Preset method
AdaBins
Introduction
This method is applicable to backbone with multi-level structure such as CNN and ViT. It fuses feature maps at different scales extracted by the backbone to mine the spatial geometric information of the scene. This information is then used to adaptively compute the binary width vector and the corresponding probability distribution to discretely characterize the depth range.
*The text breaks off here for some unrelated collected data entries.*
Computed values

Cu (space group Fm-3m), adsorbed atomic S on the (111) surface, unreconstructed, with the A step (close-packed, with a square microfacet), on the vicinal (557) surface with terraces 12.4 Å wide, one S per 7.6 Å of step, with S at the step, bonded to 2 Cu of the step's edge, 2 Cu of the step's foot and 1 Cu of the terrace / DFT (PBEsol) / height h above the ideal (unrelaxed) step edge -0.15 Å / lateral position relative to the bulk-terminated step edge (lower-terrace side positive) 1.80 Å / nearest S–Cu separation 2.27 Å
MoO₂Cl₂* dissociation to MoOCl₂* + O* on O/Mo(110) with an initial coverage of 6.2 O atoms/nm², slab cell with a surface area of 1.12 nm² / harmonic transition-state theory on r2SCAN+rVV10//rev-vdW-DF2 (remark: the same calculation in rev-vdW-DF2 missed its lab check on clean surfaces' barriers; the layer rearranges into a higher form than its reference, and a lower one may exist) / log10(reaction probability per collision from the gas) at 300 °C, site blocking by the layer ignored 0.0
an interstitial H2 molecule in amorphous In-Ga-Zn oxide (In:Ga:Zn = 2:1:3) / HSE06 hybrid DFT (remark: a learned potential made the glass; not checked against measurements) / SD of min. single-hop barrier over void-adjacent sites (H₂ → metal-bound H + OH, charge 0) 0.18 eV / spread (1σ) over sites adjacent to voids in the lowest barrier for an elementary H₂ diffusion step at charge 0 0.37 eV
columbium (space group Im-3m), free-standing (110) nanofilm (thickness 3.05 nm), 13 monolayers, 300 K, transport along [1-1-1] / PBEsol on rescaled r2SCAN geometries (remark: not checked against measurements) / conductance per unit width in the ballistic limit 58.7 G₀/nm / ballistic conductance per unit cross-sectional area 1.51 ×10¹⁵ S/m² / specific ballistic conductance (G/A) divided by its bulk value 0.785 / conductivity ratio σ/σ_bulk assuming equal, constant relaxation times 0.659
a-Si₃N₄ with 4.3 NH₂/nm² and 4.3 NH/nm², bis(ethylcyclopentadienyl)ruthenium adsorbed on a full inhibitor layer of dichlorodimethylsilane (bound by SiMe2Cl2 + H* → SiC2H6Cl* + HCl; 2.6 per nm²), less one molecule per cell,, 1.16 nm² supercell, gas pressure 10 Pa / transition-state theory on rev-vdW-DF2//r2SCAN+rVV10 (remark: not checked against measurements; one patch of a glass that a learned potential made; the slab has a lower form; with estimated vibrations) / log10 of the equilibrium fractional coverage by the intact molecule at 250 °C, ignoring reactions -7.3
(-111)-oriented monoclinic HfO₂ after surface hydroxylation (2.3 × 10¹⁴ terminal and 2.3 × 10¹⁴ bridging OH groups/cm²), surface Hf atom (bonded to 6 O, and to Cl of the adsorbate; 1.6 Å below the adsorbate-free surface's top heavy atom) beside the adsorbed product of the step O-H* + HfCp2Cl2 → O-Hf(C5H5)2Cl* + HCl, adsorption density 0.76 nm⁻² / r2SCAN+rVV10 (remark: the product may have lower forms) / shortest Hf–O bond 2.05 Å / longest Hf–O bond length 2.24 Å / Hf–Cl bond length to the adsorbate 2.77 Å
the reaction CN* → C* + N* on Ru(10-11) / rev-vdW-DF2 (remark: not checked against measurements) / ΔE_r (each adsorbed species calculated separately) -0.94 eV
C₂H₅/IrAl(110), Al/Ir-terminated surface, slab cell with a surface area of 1.02 nm² / r2SCAN+rVV10//rev-vdW-DF2 (remark: not checked against measurements; a forced packing, past saturation) / E_f per adsorbate at 9.8 nm⁻² (average, referenced to CH₄(g) and H₂(g)) 2.07 eV
α-aluminium oxide, carbon-vacancy pair (C_{Al}–v_{O}), charge +1, atom: Al with 5 O at 1.81 to 1.94 Å, 2.0 Å from the defect / HSE06 ΔSCF on r2SCAN geometries (remark: such values missed their lab check, which had only other elements) / Al 2p core-level shift relative to the perfect crystal 0.83 eV
gallium monoarsenide (space group P6₃mc), T2 (I3) stacking fault on (0001) / r2SCAN meta-GGA (remark: not checked against measurements) / fault energy per unit area -57.2 mJ/m² / unrelaxed fault energy -55.2 mJ/m²
gallium mononitride, copper substitutional on gallium, minimum-energy configuration at every charge state / DD-r2SCAN (remark: not checked against measurements) / trace of the relaxation volume tensor for q = -1, E_F at the VBM 1.6 Å³ / relaxation volume for q = -1, E_F at the CBM -4.4 Å³ / ∂E^f/∂ε_biax, (001) plane, tensile ε > 0, q = -1, E_F = VBM -37 meV/% / strain sensitivity of the charged-state formation energy at the VBM, q = -1, uniaxial tensile stress along [100], signed per unit tensile strain -12 meV/%
hydroxylated monoclinic ZrO₂(-111) with 4.5 bridging OH nm⁻², tricarbonyl(trimethylenemethane)ruthenium adsorbed on a full inhibitor layer of (dimethylamino)trimethylsilane (bound by SiMe3(NMe2) + H* → SiC3H9* + C2H7N; 3.0 per nm²), in-plane cell area 1.33 nm² / ωB97M-V//r2SCAN+rVV10 (remark: not checked against measurements) / energy of molecular adsorption, with negative values meaning bound -0.50 eV
In-Ga-O in the amorphous phase (In:Ga at. ratio 1:5), O atom (bonded to 3 Ga; 3.27 Å from the defect) at interstitial H (charge +1; as a hydroxyl; nearest metals Ga at 2.4 Å, Ga at 2.6 Å, In at 2.7 Å, Ga at 2.9 Å and Ga at 3.6 Å) / r2SCAN meta-GGA (remark: not checked against measurements; a learned potential made the glass; without the cell's charged background, about 0.2 eV higher per unit of positive charge; with the core hole its sign may differ) / initial-state O 1s core-level shift (CLS) from the mean O binding energy in the defect-free film 0.45 eV / initial-state chemical shift of the O 1s XPS binding energy from the same atom's defect-free value 0.12 eV
silicon (100)-(2×1) with a single fluorine on each dimer atom, etch step (*Si)2(*SiF)SiF + HF(g) → (*Si)2SiF2 + *SiHF (HF breaking the Si-Si dimer bond), 1.18 nm² slab cell / r2SCAN+rVV10 / Si-F separation at the saddle point (bond formed in the reaction) 1.95 Å / Si-H separation at the saddle point (bond formed in the reaction) 2.10 Å / interatomic F-H distance in the activated complex (bond cleaved by the reaction) 1.00 Å / Si-Si distance at the transition state, a bond that the reaction breaks 2.96 Å / lower bound on the imaginary frequency of the transition state 389 cm^-1
wurtzite-type Ga₀.₇₅Sc₀.₂₅N with indium substituted on 12.5% of the cation sites, zero external stress, random alloy modelled by one Ga₃₀Sc₁₂In₆N₄₈ SQS / r2SCAN+rVV10 (remark: the same calculation in HSE06 missed its lab check) / calculated E_g (counting any defect levels) 2.41 eV
Al1 Cu1 (space group C2/m), off-center Cl on the Al site, Al(2d) site, cell angle β = 125° / RPBE (remark: not checked against measurements) / E_f − E_f,min for Cl sites, Cu-rich limit bounded by zero native defect formation energy 0.42 eV / E_f − E_f,min for Cl sites, Al-rich limit bounded by zero native defect formation energy 1.08 eV / formation energy above that of the most favorable Cl site, for chemical potentials at the middle of their allowed range 0.68 eV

Finally, more accurate depth maps are obtained by linear combinations of probability distributions and width vectors.
Citation
@inproceedings{bhat2021adabins,
title={Adabins: Depth estimation using adaptive bins},
author={Bhat, Shariq Farooq and Alhashim, Ibraheem and Wonka, Peter},
booktitle={Computer Vision and Pattern Recognition},
pages={4009--4018},
year={2021}
}
NeWCRFs
Introduction
This method is applicable to backbone with multi-level structure such as CNN and ViT. Multi-scale features are extracted using the backbone, and then neural window fully-connected conditional random fields are employed to model the dependencies between these features for an accurate depth maps.
Citation
@inproceedings{yuan2022neural,
title={Neural window fully-connected crfs for monocular depth estimation},
author={Yuan, Weihao and Gu, Xiaodong and Dai, Zuozhuo and Zhu, Siyu and Tan, Ping},
booktitle={Computer Vision and Pattern Recognition},
pages={3916--3925},
year={2022}
}